**DIRECTIONS**
Your job is to copy all the entries precisely as they stand.

Top of DATA RECORDS

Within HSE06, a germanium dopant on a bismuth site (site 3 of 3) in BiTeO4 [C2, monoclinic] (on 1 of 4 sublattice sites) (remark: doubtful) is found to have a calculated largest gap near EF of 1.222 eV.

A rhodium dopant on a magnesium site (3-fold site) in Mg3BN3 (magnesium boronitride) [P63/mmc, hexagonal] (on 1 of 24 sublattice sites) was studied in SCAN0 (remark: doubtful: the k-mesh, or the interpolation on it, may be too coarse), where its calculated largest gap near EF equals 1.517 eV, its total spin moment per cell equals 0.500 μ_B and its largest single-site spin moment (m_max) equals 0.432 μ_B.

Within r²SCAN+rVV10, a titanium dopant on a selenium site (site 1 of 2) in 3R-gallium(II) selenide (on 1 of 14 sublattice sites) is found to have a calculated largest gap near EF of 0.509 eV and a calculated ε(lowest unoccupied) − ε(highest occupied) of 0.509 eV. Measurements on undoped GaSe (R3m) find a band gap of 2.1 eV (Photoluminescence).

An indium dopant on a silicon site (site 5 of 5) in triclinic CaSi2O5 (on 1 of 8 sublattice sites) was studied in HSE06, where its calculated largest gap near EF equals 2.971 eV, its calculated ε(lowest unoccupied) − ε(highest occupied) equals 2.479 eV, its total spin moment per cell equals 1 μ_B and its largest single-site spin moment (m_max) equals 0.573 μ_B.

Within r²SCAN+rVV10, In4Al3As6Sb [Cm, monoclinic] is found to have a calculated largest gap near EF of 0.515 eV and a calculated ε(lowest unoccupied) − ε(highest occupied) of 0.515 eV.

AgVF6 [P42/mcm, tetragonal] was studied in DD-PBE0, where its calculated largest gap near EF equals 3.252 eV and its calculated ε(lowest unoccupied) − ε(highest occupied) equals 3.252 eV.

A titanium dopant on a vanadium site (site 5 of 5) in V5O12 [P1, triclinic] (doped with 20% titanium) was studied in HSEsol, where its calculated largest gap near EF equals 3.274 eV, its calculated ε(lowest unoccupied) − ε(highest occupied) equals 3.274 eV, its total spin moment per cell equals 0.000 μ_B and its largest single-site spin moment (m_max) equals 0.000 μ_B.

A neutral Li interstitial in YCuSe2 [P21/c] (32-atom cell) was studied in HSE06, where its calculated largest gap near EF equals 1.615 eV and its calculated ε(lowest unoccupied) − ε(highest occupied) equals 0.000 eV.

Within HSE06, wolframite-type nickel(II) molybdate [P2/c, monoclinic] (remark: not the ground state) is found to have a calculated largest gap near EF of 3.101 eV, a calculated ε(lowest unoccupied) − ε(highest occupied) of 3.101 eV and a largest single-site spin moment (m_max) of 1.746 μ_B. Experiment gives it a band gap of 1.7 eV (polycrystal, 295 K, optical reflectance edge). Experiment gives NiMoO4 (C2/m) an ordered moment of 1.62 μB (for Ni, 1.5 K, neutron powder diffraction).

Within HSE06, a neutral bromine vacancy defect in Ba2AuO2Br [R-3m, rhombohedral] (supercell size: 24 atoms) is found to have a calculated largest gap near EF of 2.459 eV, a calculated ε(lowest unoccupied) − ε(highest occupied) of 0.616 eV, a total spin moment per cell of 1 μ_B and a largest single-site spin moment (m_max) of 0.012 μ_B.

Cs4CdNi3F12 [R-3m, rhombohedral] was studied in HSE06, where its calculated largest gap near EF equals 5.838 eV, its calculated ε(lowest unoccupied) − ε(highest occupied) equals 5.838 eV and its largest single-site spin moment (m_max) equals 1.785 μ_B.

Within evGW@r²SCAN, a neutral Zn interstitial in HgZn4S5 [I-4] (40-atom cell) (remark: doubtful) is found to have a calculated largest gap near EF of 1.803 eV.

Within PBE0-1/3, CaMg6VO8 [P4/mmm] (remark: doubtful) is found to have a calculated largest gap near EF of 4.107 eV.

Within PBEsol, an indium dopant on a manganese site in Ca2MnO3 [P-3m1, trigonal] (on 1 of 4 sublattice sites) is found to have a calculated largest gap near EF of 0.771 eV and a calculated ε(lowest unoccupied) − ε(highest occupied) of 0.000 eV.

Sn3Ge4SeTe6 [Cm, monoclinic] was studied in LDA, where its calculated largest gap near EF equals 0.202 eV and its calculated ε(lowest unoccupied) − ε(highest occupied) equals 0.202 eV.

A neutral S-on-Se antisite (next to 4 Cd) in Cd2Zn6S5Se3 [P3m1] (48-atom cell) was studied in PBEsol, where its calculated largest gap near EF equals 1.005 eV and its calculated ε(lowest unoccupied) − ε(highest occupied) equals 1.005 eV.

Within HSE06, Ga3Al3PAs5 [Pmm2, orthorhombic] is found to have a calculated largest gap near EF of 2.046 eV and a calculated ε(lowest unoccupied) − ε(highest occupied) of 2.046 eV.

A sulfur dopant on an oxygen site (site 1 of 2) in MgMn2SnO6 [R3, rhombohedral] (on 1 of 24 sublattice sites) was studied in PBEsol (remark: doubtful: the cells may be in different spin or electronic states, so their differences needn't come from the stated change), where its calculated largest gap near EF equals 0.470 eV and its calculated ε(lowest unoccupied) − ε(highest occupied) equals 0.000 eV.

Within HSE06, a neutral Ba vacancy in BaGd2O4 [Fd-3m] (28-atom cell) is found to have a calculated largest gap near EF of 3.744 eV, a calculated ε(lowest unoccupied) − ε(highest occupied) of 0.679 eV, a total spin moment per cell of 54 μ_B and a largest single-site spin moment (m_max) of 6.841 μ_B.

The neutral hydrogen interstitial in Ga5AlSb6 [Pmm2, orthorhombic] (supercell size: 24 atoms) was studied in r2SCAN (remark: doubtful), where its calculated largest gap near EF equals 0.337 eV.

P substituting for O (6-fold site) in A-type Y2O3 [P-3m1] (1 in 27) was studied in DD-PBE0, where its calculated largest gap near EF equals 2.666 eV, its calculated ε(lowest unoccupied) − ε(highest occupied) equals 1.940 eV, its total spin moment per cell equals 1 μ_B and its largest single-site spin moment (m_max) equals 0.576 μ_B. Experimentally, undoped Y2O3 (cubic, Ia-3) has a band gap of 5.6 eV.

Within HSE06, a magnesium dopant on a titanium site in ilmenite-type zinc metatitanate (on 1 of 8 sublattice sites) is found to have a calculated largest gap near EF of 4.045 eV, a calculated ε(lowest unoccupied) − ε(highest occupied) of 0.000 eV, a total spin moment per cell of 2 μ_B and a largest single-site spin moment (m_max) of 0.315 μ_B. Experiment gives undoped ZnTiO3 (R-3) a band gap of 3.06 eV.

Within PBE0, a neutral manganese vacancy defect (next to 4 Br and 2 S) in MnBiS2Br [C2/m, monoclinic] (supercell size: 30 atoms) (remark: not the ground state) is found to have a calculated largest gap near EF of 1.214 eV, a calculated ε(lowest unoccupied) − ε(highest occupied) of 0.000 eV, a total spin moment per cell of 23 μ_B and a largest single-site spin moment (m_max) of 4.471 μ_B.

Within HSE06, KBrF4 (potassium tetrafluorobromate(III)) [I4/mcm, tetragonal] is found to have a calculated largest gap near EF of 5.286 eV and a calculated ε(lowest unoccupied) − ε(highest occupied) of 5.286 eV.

Bottom of DATA RECORDS

**RESULT FOR THIS EXERCISE**
Within HSE06, a germanium dopant on a bismuth site (site 3 of 3) in BiTeO4 [C2, monoclinic] (on 1 of 4 sublattice sites) (remark: doubtful) is found to have a calculated largest gap near EF of 1.222 eV.

A rhodium dopant on a magnesium site (3-fold site) in Mg3BN3 (magnesium boronitride) [P63/mmc, hexagonal] (on 1 of 24 sublattice sites) was studied in SCAN0 (remark: doubtful: the k-mesh, or the interpolation on it, may be too coarse), where its calculated largest gap near EF equals 1.517 eV, its total spin moment per cell equals 0.500 μ_B and its largest single-site spin moment (m_max) equals 0.432 μ_B.

Within r²SCAN+rVV10, a titanium dopant on a selenium site (site 1 of 2) in 3R-gallium(II) selenide (on 1 of 14 sublattice sites) is found to have a calculated largest gap near EF of 0.509 eV and a calculated ε(lowest unoccupied) − ε(highest occupied) of 0.509 eV. Measurements on undoped GaSe (R3m) find a band gap of 2.1 eV (Photoluminescence).

An indium dopant on a silicon site (site 5 of 5) in triclinic CaSi2O5 (on 1 of 8 sublattice sites) was studied in HSE06, where its calculated largest gap near EF equals 2.971 eV, its calculated ε(lowest unoccupied) − ε(highest occupied) equals 2.479 eV, its total spin moment per cell equals 1 μ_B and its largest single-site spin moment (m_max) equals 0.573 μ_B.

Within r²SCAN+rVV10, In4Al3As6Sb [Cm, monoclinic] is found to have a calculated largest gap near EF of 0.515 eV and a calculated ε(lowest unoccupied) − ε(highest occupied) of 0.515 eV.

AgVF6 [P42/mcm, tetragonal] was studied in DD-PBE0, where its calculated largest gap near EF equals 3.252 eV and its calculated ε(lowest unoccupied) − ε(highest occupied) equals 3.252 eV.

A titanium dopant on a vanadium site (site 5 of 5) in V5O12 [P1, triclinic] (doped with 20% titanium) was studied in HSEsol, where its calculated largest gap near EF equals 3.274 eV, its calculated ε(lowest unoccupied) − ε(highest occupied) equals 3.274 eV, its total spin moment per cell equals 0.000 μ_B and its largest single-site spin moment (m_max) equals 0.000 μ_B.

A neutral Li interstitial in YCuSe2 [P21/c] (32-atom cell) was studied in HSE06, where its calculated largest gap near EF equals 1.615 eV and its calculated ε(lowest unoccupied) − ε(highest occupied) equals 0.000 eV.

Within HSE06, wolframite-type nickel(II) molybdate [P2/c, monoclinic] (remark: not the ground state) is found to have a calculated largest gap near EF of 3.101 eV, a calculated ε(lowest unoccupied) − ε(highest occupied) of 3.101 eV and a largest single-site spin moment (m_max) of 1.746 μ_B. Experiment gives it a band gap of 1.7 eV (polycrystal, 295 K, optical reflectance edge). Experiment gives NiMoO4 (C2/m) an ordered moment of 1.62 μB (for Ni, 1.5 K, neutron powder diffraction).

Within HSE06, a neutral bromine vacancy defect in Ba2AuO2Br [R-3m, rhombohedral] (supercell size: 24 atoms) is found to have a calculated largest gap near EF of 2.459 eV, a calculated ε(lowest unoccupied) − ε(highest occupied) of 0.616 eV, a total spin moment per cell of 1 μ_B and a largest single-site spin moment (m_max) of 0.012 μ_B.

Cs4CdNi3F12 [R-3m, rhombohedral] was studied in HSE06, where its calculated largest gap near EF equals 5.838 eV, its calculated ε(lowest unoccupied) − ε(highest occupied) equals 5.838 eV and its largest single-site spin moment (m_max) equals 1.785 μ_B.

Within evGW@r²SCAN, a neutral Zn interstitial in HgZn4S5 [I-4] (40-atom cell) (remark: doubtful) is found to have a calculated largest gap near EF of 1.803 eV.

Within PBE0-1/3, CaMg6VO8 [P4/mmm] (remark: doubtful) is found to have a calculated largest gap near EF of 4.107 eV.

Within PBEsol, an indium dopant on a manganese site in Ca2MnO3 [P-3m1, trigonal] (on 1 of 4 sublattice sites) is found to have a calculated largest gap near EF of 0.771 eV and a calculated ε(lowest unoccupied) − ε(highest occupied) of 0.000 eV.

Sn3Ge4SeTe6 [Cm, monoclinic] was studied in LDA, where its calculated largest gap near EF equals 0.202 eV and its calculated ε(lowest unoccupied) − ε(highest occupied) equals 0.202 eV.

A neutral S-on-Se antisite (next to 4 Cd) in Cd2Zn6S5Se3 [P3m1] (48-atom cell) was studied in PBEsol, where its calculated largest gap near EF equals 1.005 eV and its calculated ε(lowest unoccupied) − ε(highest occupied) equals 1.005 eV.

Within HSE06, Ga3Al3PAs5 [Pmm2, orthorhombic] is found to have a calculated largest gap near EF of 2.046 eV and a calculated ε(lowest unoccupied) − ε(highest occupied) of 2.046 eV.

A sulfur dopant on an oxygen site (site 1 of 2) in MgMn2SnO6 [R3, rhombohedral] (on 1 of 24 sublattice sites) was studied in PBEsol (remark: doubtful: the cells may be in different spin or electronic states, so their differences needn't come from the stated change), where its calculated largest gap near EF equals 0.470 eV and its calculated ε(lowest unoccupied) − ε(highest occupied) equals 0.000 eV.

Within HSE06, a neutral Ba vacancy in BaGd2O4 [Fd-3m] (28-atom cell) is found to have a calculated largest gap near EF of 3.744 eV, a calculated ε(lowest unoccupied) − ε(highest occupied) of 0.679 eV, a total spin moment per cell of 54 μ_B and a largest single-site spin moment (m_max) of 6.841 μ_B.

The neutral hydrogen interstitial in Ga5AlSb6 [Pmm2, orthorhombic] (supercell size: 24 atoms) was studied in r2SCAN (remark: doubtful), where its calculated largest gap near EF equals 0.337 eV.

P substituting for O (6-fold site) in A-type Y2O3 [P-3m1] (1 in 27) was studied in DD-PBE0, where its calculated largest gap near EF equals 2.666 eV, its calculated ε(lowest unoccupied) − ε(highest occupied) equals 1.940 eV, its total spin moment per cell equals 1 μ_B and its largest single-site spin moment (m_max) equals 0.576 μ_B. Experimentally, undoped Y2O3 (cubic, Ia-3) has a band gap of 5.6 eV.

Within HSE06, a magnesium dopant on a titanium site in ilmenite-type zinc metatitanate (on 1 of 8 sublattice sites) is found to have a calculated largest gap near EF of 4.045 eV, a calculated ε(lowest unoccupied) − ε(highest occupied) of 0.000 eV, a total spin moment per cell of 2 μ_B and a largest single-site spin moment (m_max) of 0.315 μ_B. Experiment gives undoped ZnTiO3 (R-3) a band gap of 3.06 eV.

Within PBE0, a neutral manganese vacancy defect (next to 4 Br and 2 S) in MnBiS2Br [C2/m, monoclinic] (supercell size: 30 atoms) (remark: not the ground state) is found to have a calculated largest gap near EF of 1.214 eV, a calculated ε(lowest unoccupied) − ε(highest occupied) of 0.000 eV, a total spin moment per cell of 23 μ_B and a largest single-site spin moment (m_max) of 4.471 μ_B.

Within HSE06, KBrF4 (potassium tetrafluorobromate(III)) [I4/mcm, tetragonal] is found to have a calculated largest gap near EF of 5.286 eV and a calculated ε(lowest unoccupied) − ε(highest occupied) of 5.286 eV.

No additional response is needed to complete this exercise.